STI down 0.5% as Wall Street stings

US stocks may have posted worst start to April since Great Depression, but DBS market experts expect STI to break out to 3,500 soon

Singapore shares opened weaker yesterday, after US equities on Wall Street posted their worst start to April since the Great Depression in 1929.

Investors took their cue from overnight US markets, which tumbled on the first trading session back after the Easter weekend, both on trade war fears and a bearish turn for technology stocks.

Adding to the market's nervousness was US President Donald Trump's repeated threat to tear up the North American Free Trade Agreement, and tweets that Mexico was doing too little to counter illegal immigration into the US.

The Straits Times Index (STI) traded within a tight range of 3,387.38 to 3,412.15, before settling at its intraday high of 3,412.15, down 0.54 per cent, or 18.61 points, from Monday's close. More than 1.5 billion shares worth $1.2 billion changed hands, with 147 gainers to 263 losers.

Yangzijiang Shipbuilding, Genting Singapore and Sembcorp Industries were among the losers, while gainers included Thai Beverage Public Company, Golden Agri-Resources and Hongkong Land.


Ms Pan Jingyi, market strategist at IG, warned that worries remain, with Mr Trump renewing criticisms about Amazon and China's tariff retaliation further hammering sentiment.

"More importantly, we have witnessed US markets breaching key technical supports and that piled on the pressure. For the S&P 500 index, that had been the slide and it closed below its 200-day moving average of 2,589.85 on Monday just as the Dow plummeted to the lowest level this year, making its way to a lower low," she said.

Ms Pan said the price action certainly suggests that there could be more pain ahead.

"Both the anticipation about the list of targeted Chinese imports from the US and expectation for wage inflation to pick up in the upcoming March reading do not bode well for equity markets, which will be closely watched in upcoming sessions," she said.

Crude oil held losses below US$64 a barrel as the risk of a trade war between China and the US rattled a market that is already grappling with swelling inventories.

In its monthly strategy report, DBS market experts Yeo Kee Yan and Janice Chua expect the STI to break out from 3,400 to 3,500 in one to two months.

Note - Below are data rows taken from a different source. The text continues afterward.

Relaxed structures: Zr2TiIr2In3

Films of Zr2TiIr2In3 with (010) faces were cut to different thicknesses. Each has the bulk's composition, and bare surfaces. Indices refer to the conventional cell of the ordered crystal (Amm2). On the hexagonal axes of the simpler crystal in which Ti and Zr aren't told apart, (010) is of the type {10-10}. The in-plane lattice was held at the bulk's, and all atoms relaxed.

Zr2TiIr2In3 (Amm2), relaxed in r2SCAN:
{"group": "Amm2", "cell": {"a": 3.204, "b": 12.968, "c": 7.452}, "sites": [["In", "2b", 0.5, 0, 0.9729], ["In", "4e", 0.5, 0.1139, 0.3272], ["Ir", "4e", 0.5, 0.1608, 0.7055], ["Ti", "2a", 0, 0, 0.6322], ["Zr", "4d", 0, 0.2107, 0.9992]]}

The (010) surface of Zr2TiIr2In3 (Amm2), 6.4 Å film, relaxed in r2SCAN:
8
Lattice="7.4542 0 0 0 3.201 0 0 0 18.4016" pbc="T T F"
Zr 4.039 0 6.734
In 1.261 1.6 6.744
Ir 6.042 1.6 7.266
Ti 6.184 0 9.201
In 3.418 1.6 9.201
Ir 6.042 1.6 11.136
Zr 4.039 0 11.668
In 1.261 1.6 11.658

The (010) surface of Zr2TiIr2In3 (Amm2), 6.4 Å film, relaxed in PBEsol:
8
Lattice="7.4126 0 0 0 3.166 0 0 0 18.4016" pbc="T T F"
Zr 4 0 6.741
In 1.252 1.583 6.824
Ir 5.996 1.583 7.267
Ti 6.183 0 9.201
In 3.427 1.583 9.201
Ir 5.996 1.583 11.134
In 1.252 1.583 11.577
Zr 4 0 11.661

The (010) surface of Zr2TiIr2In3 (Amm2), 12.9 Å film, relaxed in r2SCAN:
16
Lattice="7.4542 0 0 0 3.201 0 0 0 24.8432" pbc="T T F"
In 1.674 1.6 6.639
Zr 4.57 0 6.727
Ir 6.498 1.6 7.444
In 3.599 1.6 9.127
Ti 6.155 0 9.41
In 0.933 1.6 10.513
Ir 5.505 1.6 11.364
Zr 3.352 0 11.885
Zr 7.079 0 12.958
Ir 1.778 1.6 13.479
In 4.66 1.6 14.33
Ti 2.428 0 15.433
In 7.326 1.6 15.717
Ir 2.771 1.6 17.399
Zr 0.842 0 18.116
In 5.401 1.6 18.204

The (010) surface of Zr2TiIr2In3 (Amm2), 12.9 Å film, relaxed in PBEsol:
16
Lattice="7.4126 0 0 0 3.166 0 0 0 24.8432" pbc="T T F"
In 1.669 1.583 6.706
Zr 4.526 0 6.761
Ir 6.459 1.583 7.466
In 3.585 1.583 9.153
Ti 6.133 0 9.422
In 0.928 1.583 10.536
Ir 5.477 1.583 11.368
Zr 3.329 0 11.878
Zr 7.035 0 12.965
Ir 1.771 1.583 13.475
In 4.635 1.583 14.307
Ti 2.426 0 15.421
In 7.291 1.583 15.69
Ir 2.753 1.583 17.377
Zr 0.82 0 18.082
In 5.375 1.583 18.138

The (010) surface of Zr2TiIr2In3 (Amm2), 19.3 Å film, relaxed in r2SCAN:
24
Lattice="7.4542 0 0 0 3.201 0 0 0 31.2847" pbc="T T F"
In 1.808 1.6 6.629
Zr 4.696 0 6.704
Ir 6.629 1.6 7.415
In 3.731 1.6 9.109
Ti 6.279 0 9.382
In 1.056 1.6 10.469
Ir 5.632 1.6 11.325
Zr 3.439 0 11.868
Zr 7.246 0 12.914
Ir 1.938 1.6 13.543
In 4.76 1.6 14.155
Ti 2.484 0 15.642
In 7.399 1.6 15.642
In 4.76 1.6 17.13
Ir 1.938 1.6 17.742
Zr 7.246 0 18.371
Zr 3.439 0 19.417
Ir 5.632 1.6 19.959
In 1.056 1.6 20.816
Ti 6.279 0 21.903
In 3.731 1.6 22.176
Ir 6.629 1.6 23.869
Zr 4.696 0 24.58
In 1.808 1.6 24.655

The (010) surface of Zr2TiIr2In3 (Amm2), 19.3 Å film, relaxed in PBEsol:
24
Lattice="7.4126 0 0 0 3.166 0 0 0 31.2847" pbc="T T F"
In 1.801 1.583 6.716
Zr 4.651 0 6.762
Ir 6.589 1.583 7.46
In 3.714 1.583 9.158
Ti 6.254 0 9.417
In 1.048 1.583 10.515
Ir 5.601 1.583 11.355
Zr 3.413 0 11.882
Zr 7.201 0 12.944
Ir 1.93 1.583 13.557
In 4.733 1.583 14.161
Ti 2.493 0 15.642
In 7.366 1.583 15.642
In 4.733 1.583 17.123
Ir 1.93 1.583 17.728
Zr 7.201 0 18.34
Zr 3.413 0 19.403
Ir 5.601 1.583 19.93
In 1.048 1.583 20.77
Ti 6.254 0 21.867
In 3.714 1.583 22.127
Ir 6.589 1.583 23.824
Zr 4.651 0 24.523
In 1.801 1.583 24.568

"STI's narrowing consolidation range has tightened to between 3,400 and 3,500. Expect a breakout latest by May," the analysts said.

The directional break will depend on how the US-China trade skirmish unfolds, the coming first quarter 2018 earnings season as well as corporate earnings revision trend.

The duo are keeping their base-case assumption for STI's year-end target at 3,715.


As inflationary pressures pick up, with the US Federal Reserve turning more hawkish and trade tariffs driving up the cost of goods in the US, they said inflation hedges and related stocks /exchange traded funds (ETF) should benefit.

These include gold US$ ETF, oil-related stocks such as rigbuilders Keppel Corp, Sembcorp Industries and Sembcorp Marine.

Investors could also look at Lyxor Commodity US$ ETF, Lyxor CRB Ex-Energy US$ ETF, as well as commodity stocks such as Olam, Wilmar, Bumitama and First Resources.

In terms of commercial and residential properties, DBS likes City Developments, UOL, Roxy Pacific, CapitaLand and Hong Fok.

However, manufacturing stocks with China operations, such as Hi-P and Sunningdale, are expected to be affected by the US-China trade skirmish, which Mr Yeo and Ms Chua expect could drag on till the November US mid-term election or escalate into a trade war involving multiple nations.

United Overseas Bank and ST Engineering top the research house's list of big-cap stocks with good dividend payouts.